Lekianoba

Lekianoba was the name given to sporadic forays and marauds by Dagestan clansmen into Georgia from 16th to 19th centuries. The term is derived from Leki, by which the Georgians knew Dagestani peoples, with the suffixanoba which designates attribution.

The attacks from Dagestan began with the disintegration of the Georgian kingdom and the subsequent decline of its successor states in the incessant defence warfare against the Persian and Ottoman empires. In the late 16th century, part of Georgian marchlands in the Kakhetian kingdom, later known as Saingilo, was given by the Persian shah Abbas I to his Dagestani allies creating thus a base for subsequent invasions.

Though chiefly of small scale, these assaults were too frequent to be rather devastating to the fragmentised country, with the marauders taking hostages and pillaging the borderline settlements. From time to time, these attacks evolved into major military operations involving thousands of troops and conducted by the Dagestan feudal warlords often in alliance with either Persians or Ottomans. Kakheti and Kartli were the two eastern Georgian kingdoms most suffered. Often taken in surprise, the Georgians failed to build up an effective defence mechanism against Lekianoba due largely to the permanent internal wars and rivalry among the Georgian polities. Furthermore, the Dagestani mercenaries were frequently used by rival Georgian kings and princes against each other.
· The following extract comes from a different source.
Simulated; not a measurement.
{"what": "the O 1s and Al 2p XPS lines at a defect", "defect": "interstitial H", "place": "2.2 Å into the amorphous InGaZnO₄ from interface 2, amorphous InGaZnO₄ over amorphous Al₂O₃", "stack": "amorphous Al₂O₃ on amorphous InGaZnO₄", "model": "The clean cell has 270 atoms and is 11.0 × 11.0 Å in the plane. It repeats 14 Å of amorphous InGaZnO₄ and 11 Å of amorphous Al₂O₃, with no vacuum. The periodic stack has 14 Å of amorphous InGaZnO₄ and 11 Å of amorphous Al₂O₃, with two abrupt interfaces and no hydrogen. Both glasses were melted and quenched together, with walls to keep their cations from mixing, on the learned potential NEP89, and then annealed on the learned potential PET-MAD, while a restraint kept the layers from polarising along the normal. This one was chosen from 8 that r²SCAN relaxed, by their energies, gaps, built-in fields and odd coordinations. r²SCAN aged it by keeping whichever of 630 local disturbances lowered it, and relaxed its atoms and its period at a fixed area. The disorder of so small a cell leaves a built-in field of about 0.4 V/nm in the amorphous InGaZnO₄, in r²SCAN. It is one model of many possible local structures.", "method": "XPS binding energies by ΔSCF in VASP 6.6.1, with plane waves to 420 eV and PAW potentials, in the screened hybrid HSE06, the meta-GGA r²SCAN and the GGA PBEsol, each self-consistent. A binding energy is the total energy with one core electron taken from one atom, less the ground state's, with the atoms held. The valence electrons relax about the hole. The hole is spherical and has no spin, and the other core electrons are frozen, so there are no multiplets, spin–orbit splittings, satellites or widths. The structures were relaxed beforehand in our DFT code's HSE06. The runs have the one k-point (¼, ¼, ¼). The electron leaves the cell, and the hole's periodic images are removed by this study's own solution of Komsa and Pasquarello's model, with the layers' calculated optical permittivities. That leaves a lone hole at its nearest interface, with the thick layer on each side going on for ever, and with any layer of under 8.5 Å between them as it is. No layer has free carriers. The defect has the lowest form that a search found near its site, from starts that were built by rule or proposed by learned potentials. It's named as it was built, and its bonds show what it became. Only a few of the added and near atoms have a hole. Most near ones were picked for a bond to an added atom or for the largest change of their potential in our DFT code, so they aren't typical. Each charge has the spin that a search for lower electronic states found in our DFT code, and keeps it with the hole. Of the charges that stayed at the defect, those given are up to three that HSE06 has lowest as the Fermi level crosses the upper half of the gap of amorphous InGaZnO₄, with the one at its top, and the neutral one of a bare O vacancy. None past ±4 was tried. The defect's own images are removed by that model too, with static permittivities, and its cell is lined up with the clean stack at the far atoms. The PAW files are Al_GW, Ga_d, H, In_d, O and Zn. VASP's warning from BRMIX comes once, as a charged cell's run starts from neutral atoms' densities, and is harmless there. Where mixing didn't settle, a run went on by direct minimisation, and any error from FEXCP is that first try's.", "known_errors": "Against measurements, this study's HSE06 values (r²SCAN's at metals) were off on average by 0.33 eV (27.8%) in 50 shifts of atoms at interfaces or defects (with the right sign in 46 of the 46 of 0.3 eV or more), 0.35 eV (12.6%) in 17 shifts between layers (with the right sign in 17 of the 17 of 0.3 eV or more) and 0.40 eV (40% of a typical shift of 1 eV) in 35 lines counted from another element's or from a metal's Fermi level. Our marks are 25% with nine right signs in ten for each of the first two groups, and 0.5 eV for the third. By those, the first misses. Without GeO₂'s values, whose miss led us to change Ge's PAW file, the first group was 0.30 eV (25.6%) off, and the first misses. 60 more measured values have no calculated one, and some of those are still to come. A measured peak's assignment to a bonding is itself often inferred, and some were measured on another shell, as Ga's and Ge's 3d. Of the shifts in the first two groups, O's 14 were 0.56 eV (32.8%) off. As a test of the frozen core, HSE06's shifts between gas molecules were set against all-electron ΔSCF in PySCF: O 1s was, on average over 15 shifts, 0.02 eV (1%) off; Al 2p was, on average over 2 shifts, 0.15 eV (12%) off. In r²SCAN, a cell of twice the area moved six shifts in three clean stacks by up to 0.04 eV (4% of a shift of 1 eV), and a 4 × 4 mesh of k-points by up to 0.01. A shift between two layers includes this model's interface dipole. Its error can only be judged from the band offsets, which have the functional's own error too. Over this study's defects the size checks average 0.02, 0.03 and 0.07 eV at charges 0, ±1 and ±2 (about 9, 3 and 6% of the initial-state changes), though far-reaching forms have none. At ±3 and ±4, where few have one, the correction for the defect's images averages 0.4 eV (25%). Where r²SCAN's hole drew electrons, HSE06's line was 0.08 eV off in one test (about 5% of such a change).", "notes": ["With the defect in charge +1, 13 bonds beyond the defect's own atoms have formed or broken, so the changes include a rearrangement of the stack."], "conventions": "A shift is positive where the binding energy is higher, and counts from a layer's mean line in the clean stack: O 1s from that of the amorphous InGaZnO₄ and Al 2p from that of the amorphous Al₂O₃. A mean line is that of the layer's regular inner atoms, with their mean initial state and the mean screening of up to three of them. A shift's initial-state part is that of the core's Kohn–Sham level in the ground state, and its final-state part is the rest, which comes from how the hole is screened. Each binding energy is calculated as a difference from the same line in a gas, and put on an absolute scale by the measured O 1s at 539.9 eV in H₂O (as given in Huang, J. Chem. Theory Comput., 20, 7990, 2024) and Al 2p at 79.33 eV in Al(C₅H₇O₂)₃ (as given in Schaaf, Lawrence Berkeley Laboratory preprint LBL-4176, 1975, on an old scale that is probably about 0.2 eV low). A shift uses no measured value. The valence edge of amorphous InGaZnO₄ is its bulk's, at the layer's middle in the clean stack, in each functional's own bands, and a crystal's includes spin–orbit coupling. Its distance from this cell's last filled level is our DFT code's, with r²SCAN's for PBEsol. A measurement from the Fermi level is higher by that level's height over the edge. An IAO charge is an atom's charge in our DFT code's intrinsic atomic orbitals, in HSE06, without the hole. Atoms keep their numbers in the clean stack. A depth counts from the plane that divides two layers, which an interface's own atoms can lie on either side of. Interface 1 is amorphous InGaZnO₄ under amorphous Al₂O₃. Interface 2 is amorphous InGaZnO₄ over amorphous Al₂O₃. Added atoms follow the last. A change is an atom's binding energy with the defect, less its own in the clean stack. Places in Å count from the defect's centre, with z across the layers.", "mean_lines_of_the_clean_stack": [{"line": "O 1s", "layer": "amorphous InGaZnO₄", "inner_atoms": 45, "of_which_a_hole_counts_in_the_mean": 3, "shift_eV": "the zero", "O 1s binding energy from the valence edge of amorphous InGaZnO₄, eV": {"HSE06": 527.74, "r²SCAN": 528.57, "PBEsol": 528.93}, "standard_deviation_of_their_initial_state_shifts_in_PBEsol_eV": 0.34, "slope_of_the_layer's_initial_state_shifts_along_z_in_PBEsol_eV_per_nm": -0.08, "part of the line that is screening by the other layers, in the continuum model, eV": 0.02}, {"line": "Al 2p", "layer": "amorphous Al₂O₃", "inner_atoms": 25, "of_which_a_hole_counts_in_the_mean": 3, "shift_eV": "the zero", "Al 2p binding energy from the valence edge of amorphous InGaZnO₄, eV": {"HSE06": 71.78, "r²SCAN": 72.63, "PBEsol": 72.87}, "standard_deviation_of_their_initial_state_shifts_in_PBEsol_eV": 0.38, "slope_of_the_layer's_initial_state_shifts_along_z_in_PBEsol_eV_per_nm": 0.22, "part of the line that is screening by the other layers, in the continuum model, eV": -0.04}, {"line": "O 1s", "layer": "amorphous Al₂O₃", "inner_atoms": 40, "of_which_a_hole_counts_in_the_mean": 3, "shift_eV": {"HSE06": 0.48, "r²SCAN": 0.54, "PBEsol": 0.53}, "O 1s binding energy from the valence edge of amorphous InGaZnO₄, eV": {"HSE06": 528.22, "r²SCAN": 529.12, "PBEsol": 529.45}, "standard_deviation_of_their_initial_state_shifts_in_PBEsol_eV": 0.42, "slope_of_the_layer's_initial_state_shifts_along_z_in_PBEsol_eV_per_nm": 0.22, "part of the line that is screening by the other layers, in the continuum model, eV": -0.05}], "the_same_atoms_in_the_clean_stack": [{"atom": "O121", "place": "2.9 Å into the amorphous InGaZnO₄ from interface 2", "bonds_angstrom": {"Ga5": 1.935, "Zn58": 1.991, "Zn48": 2.077, "In34": 2.298}, "iao_charge": -1.01, "O 1s shift, eV": {"HSE06": 0.39, "r²SCAN": 0.38, "PBEsol": 0.36}, "parts_of_PBEsol's_shift_eV": {"initial_state": 0.38, "final_state": -0.02}}, {"atom": "Al181", "place": "0.5 Å into the amorphous Al₂O₃ from interface 2", "bonds_angstrom": {"O135": 1.728, "O114": 1.745, "O208": 1.775, "O194": 1.779}, "iao_charge": 1.31, "Al 2p shift, eV": {"HSE06": -0.18, "r²SCAN": -0.22, "PBEsol": -0.2}, "parts_of_PBEsol's_shift_eV": {"initial_state": -0.1, "final_state": -0.1}}], "with_the_defect": [{"charge": "+1", "net_spin_moment_mu_B": 0, "Fermi levels at which our DFT code's HSE06 has it lowest of the charges that stayed at the defect, in eV over the valence edge of amorphous InGaZnO₄ where that layer comes nearest, in a gap of 2.62 eV": [0.0, 2.62], "place": "2.2 Å into the amorphous InGaZnO₄ from interface 2", "new_bonds_angstrom": {"Ga5–O73": 1.98, "Ga5–O118": 2.04, "Ga9–O96": 2.0, "In21–O72": 2.3, "In37–O218": 2.41, "In39–O117": 2.23, "O121–H271": 0.99}, "broken_bonds_angstrom": {"Ga5–O96": 2.69, "Ga5–O121": 3.51, "Ga9–O97": 2.71, "In22–O65": 3.2, "In37–O100": 2.9, "In39–O72": 3.21, "Al165–O222": 2.56}, "atoms_with_a_hole": [{"atom": "O121", "which": "bonded to the added H", "place": "3.0 Å into the amorphous InGaZnO₄ from interface 2", "bonds_angstrom": {"H271": 0.988, "Zn58": 2.032, "Zn48": 2.058, "In34": 2.228}, "iao_charge": -0.96, "O 1s shift, eV": {"HSE06": 1.89, "r²SCAN": 1.84, "PBEsol": 1.68}, "parts_of_PBEsol's_shift_eV": {"initial_state": 1.06, "final_state": 0.62}, "change_eV": {"HSE06": 1.5, "r²SCAN": 1.46, "PBEsol": 1.31}, "parts_of_PBEsol's_change_eV": {"initial_state": 0.68, "final_state": 0.63}}, {"atom": "Al181", "which": "3.2 Å from the defect's centre", "place": "0.4 Å into the amorphous Al₂O₃ from interface 2", "bonds_angstrom": {"O114": 1.746, "O135": 1.755, "O208": 1.784, "O194": 1.798}, "iao_charge": 1.32, "Al 2p shift, eV": {"HSE06": 0.37, "r²SCAN": 0.31, "PBEsol": 0.31}, "parts_of_PBEsol's_shift_eV": {"initial_state": 0.42, "final_state": -0.11}, "change_eV": {"HSE06": 0.55, "r²SCAN": 0.54, "PBEsol": 0.51}, "parts_of_PBEsol's_change_eV": {"initial_state": 0.51, "final_state": 0.0}}], "near_atoms_angstrom": {"H271": [0.0, 0.0, 0.0], "O121": [0.33, -0.41, 0.83], "O135": [-0.42, 0.72, -1.58], "O256": [-1.69, 1.46, 0.91], "Zn48": [2.39, -0.45, 0.75], "Zn58": [-1.04, -1.57, 1.79], "In34": [0.01, 1.22, 2.31], "Ga5": [-1.07, -1.0, -2.33], "O257": [-2.46, -0.89, -1.15], "In32": [-2.57, 1.25, -1.04], "O93": [2.77, -1.02, -1.11], "Al181": [0.49, 1.81, -2.61], "O96": [-0.01, -3.16, -1.11], "O89": [0.59, -1.81, -2.98], "Ga9": [1.84, -2.58, -1.6], "O67": [1.88, 0.73, 3.0], "O76": [3.61, 1.2, 0.36]}, "PBEsol's initial-state changes of the near atoms' lines, with no hole, eV": {"O121 1s": 0.68, "O135 1s": 0.44, "O256 1s": 0.11, "Zn48 2p": 0.1, "Zn58 2p": 0.03, "In34 3d": 0.04, "Ga5 2p": 0.34, "O257 1s": 0.32, "In32 3d": 0.2, "O93 1s": 0.13, "Al181 2p": 0.51, "O96 1s": 0.29, "O89 1s": 0.18, "Ga9 2p": 0.1, "O67 1s": -0.12, "O76 1s": 0.18}}], "agreement_of_the_functionals_on_the_changes": {"margin": 0.1, "all methods": {"on_each_atom's_sign": {"agree": 2, "disagree": 0}, "on_each_pair's_order": {"agree": 1, "disagree": 0}}, "r²SCAN against HSE06": {"on_each_atom's_sign": {"agree": 2, "disagree": 0}, "on_each_pair's_order": {"agree": 1, "disagree": 0}, "mean_difference": -0.025, "mean_absolute_difference_as_percent_of_the_mean_size": 2.4, "mean_absolute_difference_in_changes_between_atoms_as_percent_of_their_mean_size": 3.2}, "PBEsol against HSE06": {"on_each_atom's_sign": {"agree": 2, "disagree": 0}, "on_each_pair's_order": {"agree": 1, "disagree": 0}, "mean_difference": -0.115, "mean_absolute_difference_as_percent_of_the_mean_size": 11.2, "mean_absolute_difference_in_changes_between_atoms_as_percent_of_their_mean_size": 15.8}}, "median minutes for one hole on 32 CPUs, with each functional starting from the last one's orbitals": {"PBEsol": 7.3, "r²SCAN": 5.7, "HSE06": 59.7}, "run_times": ["single points of the ground state in VASP, in PBEsol, then r²SCAN, then HSE06, 2 runs (270 to 271 atoms): 4,562 to 6,063 s each on 32 vCPUs (AMD EPYC, Intel Xeon).", "single points with a core hole in VASP, in PBEsol, then r²SCAN, then HSE06, 13 runs (270 to 271 atoms): 3,153 to 8,145 s each on 32 vCPUs (AMD EPYC, Intel Xeon)."]}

In the early 1720s, the Georgian king Vakhtang VI intensified his efforts to counter the Dagestan inroads. In 1722, he decided to join his forces with the Russian tsar Peter I and mobilised a large army to campaign against the Dagestanis and their major ally, the Safavid Empire. Peter, however, soon made peace with the Persians that forced Vakhtang to recall his troops. Soon Georgia’s independence finally collapsed under the Ottoman and Persian aggression for over the two subsequent decades giving the Dagestani tribesmen more chances to attack. In 1744, Teimuraz II and his son, Erekle II, revived the kingdoms of Kartli and Kakheti and joined their forces to check the Dagestani assaults. From 1750 to 1755, they thrice successfully repulsed a large coalition of the Degestani clans led by the Avary khan Nursal Bek. In 1774, Erekle II created a special military force which initially served an effective instrumental against the Dagestani marauds. However, facing an internal crisis in his kingdom, Erekle was unable to finally eliminate the threats from the Caucasian mountaineers. In 1785 and 1787 the Avary khan Omar twice attacked Kakheti leaving several border villages in ruins. Beginning in 1801, with the annexation of Georgia by the Russian Empire, the Dagestani inroads weakened significantly. During the Caucasian Wars, the Dagestani imam Shamil invaded the Kakhetian marches in 1854, an attack largely considered the last incident of Lekianoba.